Will The Desolation of Smaug earn more in the end than Unexpected Journey? It’s too early to tell at this point, but the signs are positive. I think the competition over the Christmas season – at least domestically – is weaker this year. I don’t believe there’s a Django Unchained or a Les Miz in the mix this year; however, Wolf of Wall Street should perform decently. The Desolation of Smaug appears to be a better film for audiences this time around. Critics like it better than the original, as this one is currently 74% fresh, where the original was 65% fresh. Smaug also earned an A- Cinemascore. Lastly, the audience outside of North America continues to grow, with early returns suggesting that Smaug is running about 5% ahead of the original. The overseas numbers released so far indicate a gross of $131 million, so it is another Hobbit Christmas, at least for Warner Bros., New Line and MGM.
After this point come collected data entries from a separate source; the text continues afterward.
Calculated properties

r²SCAN+U run on CoFe₇Si₄O₁₆ [Pc, no. 7] finished: maximum magnetic moment on an individual atom = 3.49 μ_B, magnetization = 0.00 T, FM stabilisation energy against the most favourable competing order = -13 meV per magnetic atom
CaAuBi (F-43m), temperature: 300, doping: 20 by a constant relaxation time in r2SCAN with spin-orbit coupling -> Seebeck coefficient with 10²⁰ electrons per cm³ at 300 K from the bands alone -30 μV/K, Seebeck coefficient with 10²⁰ holes per cm³ at 300 K from the bands alone -37 μV/K
CuW3O9 (P4/mmm) by r2SCAN meta-GGA -> spin polarisation of the current, negative for the minority spin 6 %, lowest plasma frequency of any direction 3.88 eV, highest plasma frequency of any direction 4.15 eV, resistivity times mean free path 20.2 10⁻¹⁶ Ω m², resistivity times mean free path, along the best axis 19.4 10⁻¹⁶ Ω m², resistivity times mean free path, along the worst axis 21.8 10⁻¹⁶ Ω m²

Simulation summary

Within DFT-HSE06, GaAl5O9 (C2/m) is found to have a theoretical bandgap of 5.9 eV.

Si15O8N14 (Cc) was studied in DFT-r2SCAN, where its theoretical bandgap equals 5.0 eV.

triclinic Gd8V7O24 (P-1, no. 2) was studied in DFT-HSE06, where its theoretical bandgap equals 1.9 eV.

Within DFT-HSE06, orthorhombic Rb4NaVWO4F8 (Pmm2, no. 25) is found to have a theoretical bandgap of 4.8 eV.

Within DFT-HSE06, tetragonal Bi2HfO4S (P4/mmm, no. 123) is found to have a theoretical bandgap of 1.6 eV.

Within DFT-HSE06, tetragonal KSr3N8 (P4/mmm, no. 123) is found to have a theoretical bandgap of 0.0 eV.

rhombohedral K3TlNbO3F3 (R3c, no. 161) was studied in DD-r2SCANH with spin-orbit coupling, where its theoretical bandgap equals 6.4 eV.

Within DFT-HSE06, CuAl2SCl5 (Pmna) is found to have a theoretical bandgap of 4.5 eV.

Within DFT-HSE06, trigonal In2Ga2V2O11 (P321, no. 150) is found to have a theoretical bandgap of 4.5 eV.

rhombohedral HgCdIn6Ge6Sb2O28 (R-3m, no. 166) was studied in DFT-HSE06, where its theoretical bandgap equals 2.2 eV.

cubic FeZrTe (F-43m, no. 216) was studied in DFT-HSE06, where its theoretical bandgap equals 1.8 eV.

Ca4SnSe5 (I4/m) was studied in DFT-HSE06, where its theoretical bandgap equals 1.9 eV. In the lab, Sn0.2Ca0.8Se (alloy, Fm-3m) shows a band gap of 2.0 eV (film).

triclinic HoWO4Br (P-1, no. 2) was studied in GW (G0W0 from r2SCAN) (remark: 4f levels left out), where its theoretical bandgap equals 5.1 eV.

Within DFT-r2SCAN, SO2 (Aea2) is found to have a theoretical bandgap of 3.0 eV.

orthorhombic Ba2Cd3O5 (Immm, no. 71) was studied in DFT-HSE06, where its theoretical bandgap equals 1.6 eV.

monoclinic Ca8PdGe11O32 (C2/m, no. 12) was studied in DFT-HSE06, where its theoretical bandgap equals 4.4 eV.

Within GW (G0W0 from r2SCAN), trigonal Ca10(AsO4)6(O2) (P-3, no. 147) (start: r²SCAN) is found to have a theoretical bandgap of 5.8 eV.

Within DFT-HSE06, rhombohedral PbSbTeSeI (R-3m, no. 166) is found to have a theoretical bandgap of 0.8 eV.

Within DFT-HSE06, orthorhombic germanium monoselenide (GeSe) (Pca2_1, no. 29) is found to have a theoretical bandgap of 1.1 eV. In the lab, GeSe (Pnma) shows a band gap of 1.08 eV (indirect).

rhombohedral Th2BiSe (R-3m, no. 166) was studied in r2SCAN+rVV10, where its theoretical bandgap equals 0.0 eV.

Within DFT-r2SCAN, orthorhombic NaPdIn2Pb2 (Cmcm, no. 63) is found to have a theoretical bandgap of 0.0 eV.

Within DD-r2SCANH with spin-orbit coupling, trigonal gallia (Ga2O3) (P-3m1, no. 164) is found to have a theoretical bandgap of 3.6 eV. When Ga2O3 (β, C2/m) is measured, the band gap is 4.85 eV (approximate).

Within DFT-HSE06, triclinic Nb4O9(O2) (P1, no. 1) is found to have a theoretical bandgap of 3.3 eV.

Hg3Cd4O6(OH)Cl (P21/c) was studied in DFT-HSE06, where its theoretical bandgap equals 2.2 eV.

Finishing second this weekend is Disney’s Frozen, which continues to be white-hot at the box office. The Disney Animation product scored another $22.2 million this weekend – its third above $20 million – and fell 30% compared to last weekend’s $31.6 million take. Considering that it’s up against The Desolation of Smaug, this should be considered a huge win for Disney, as the trajectory heading into the Christmas “box office lottery” period is fantastic. Tangled earned $14.3 million over its third weekend, and went on to earn another $85 million over the Christmas season. Frozen, which cost $110 million LESS to make than Tangled, should do much better over the next three weeks. Frozen crossed the $150 million mark on Saturday, and has a cume after three weekends of $164.4 million. Tangled had earned $115 million over the same amount of days, so I am looking for Frozen to push towards $250 million.
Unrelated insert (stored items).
GdFe₃Si₂ (space group P6₃/mmc)
functional: r2SCAN
magnetic moment: 0.21 μB/atom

Compound & Space group & Functional & Voigt–Reuss–Hill shear modulus [GPa] & E_VRH [GPa] \\
\hline
orthorhombic In₃AlSbN₃ & Pmm2 & PET-MAD-S 1.6 (machine-learned potential) & 41.26 & 109.1 \\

| compound | space group | case | functional | electron band mass [m0] | expt. |
|---|---|---|---|---|---|
| mercury indium aluminum telluride (HgInAlTe4) | I-4, #82 | - | PBE+D3 | 0.11 | - |
| beta-SiC | - | +0.5% biaxial strain in the (001) plane | GFN1-xTB (tight binding) | 0.43 | unstrained SiC (zincblende, F-43m): electron mass = 0.31 m_e |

compound; space group; theory; computed band gap [eV]
YMn6Ga2Sn4; P6/mmm; r²SCAN; 0.00
W2NbSe4S2; R3m, #160; HSE06; 0.00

crystal, space group, case, method, remark, result
CuMnO₂, P1̄, +2.4% biaxial strain parallel to (100), TPSS, doubtful, hole mass (harmonic mean over directions) 2.267 m_e
AgBiClP, -, "sheet, -1% in-plane biaxial strain", r2SCAN, -, calculated band gap 0.5 eV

Calculated properties

compound & symmetry & method & theoretical min. direct gap [eV] \\
\hline
ordered Sc0.5In0.25Ga0.25N & Cmmm & r²SCAN0 & 2.576 \\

{"formula": "Ba₄Ga₆O₁₃", "sg": "#45", "xc": "a search for surface states (r²SCAN)", "remark": "the crystal distorts in a learned potential", "computed reach of empty surface states into the gap [eV]": 0.17, "computed reach of filled surface states into the gap [eV]": 0.00, "computed part of the gap that surface states fill [eV]": 0.17}
{"formula": "(001)-oriented NdCo₂Ge₂ surface", "sg": "#139", "xc": "DFT-r2SCAN", "work function [eV]": 2.26}
{"formula": "(02-21)-oriented Nb₃Mo₃AlSn surface", "sg": "#146", "xc": "DFT-r2SCAN", "surface energy [J/m2]": 2.49}
{"formula": "(10-17)-oriented LiBiGe₃Te₅ surface", "sg": "#160", "xc": "r²SCAN+rVV10", "surface energy [J/m2]": 0.41}
{"formula": "(C4H4N2)(C2I2)", "sg": "P-1", "xc": "r²SCAN+rVV10", "density [g/cm³]": 2.81, "energy above competing phases [meV/atom]": 530, "cohesive energy [eV/atom]": 4.55}
{"formula": "Mg₆Pb₂Si", "sg": "#71", "xc": "DFT-r2SCAN", "shear modulus [GPa]": 37, "Young's modulus [GPa]": 88}
{"formula": "ordered Sn₀.₅Ge₀.₅Te", "sg": "#6", "case": "As_{Te}", "xc": "the study of a defect (r²SCAN+rVV10, against HSE06's band edges)", "defect's formation energy in mid-gap, under the growth that favours it [eV]": 0.10, "defect's formation energy in mid-gap on its cheapest site, under the growth that favours it [eV]": 0.10}
{"formula": "Pd₃Te₂", "sg": "#72", "xc": "DFT-r2SCAN", "volume [Å³/atom]": 20.0}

Third is our other opener this weekend, Tyler Perry’s A Madea Christmas. Even with Madea in the title this weekend, the Tyler Perry Christmas entry came in softer than expected. A Madea Christmas earned $16 million from 2,194 venues, which makes it the lowest opener for a Tyler Perry film with Madea in the title. The lowest was Madea’s Big Happy Family, which opened to $25 million in April of 2011. It’s less than half of Madea Goes to Jail, which opened to $41 million in February 2009. The cost to make the film was likely very similar the opening amount, which does put Lionsgate in a decent position, but Tyler Perry films tend to take about half of the entire domestic haul of over opening weekend. Given this one is a Christmas film, that trend could change this time around.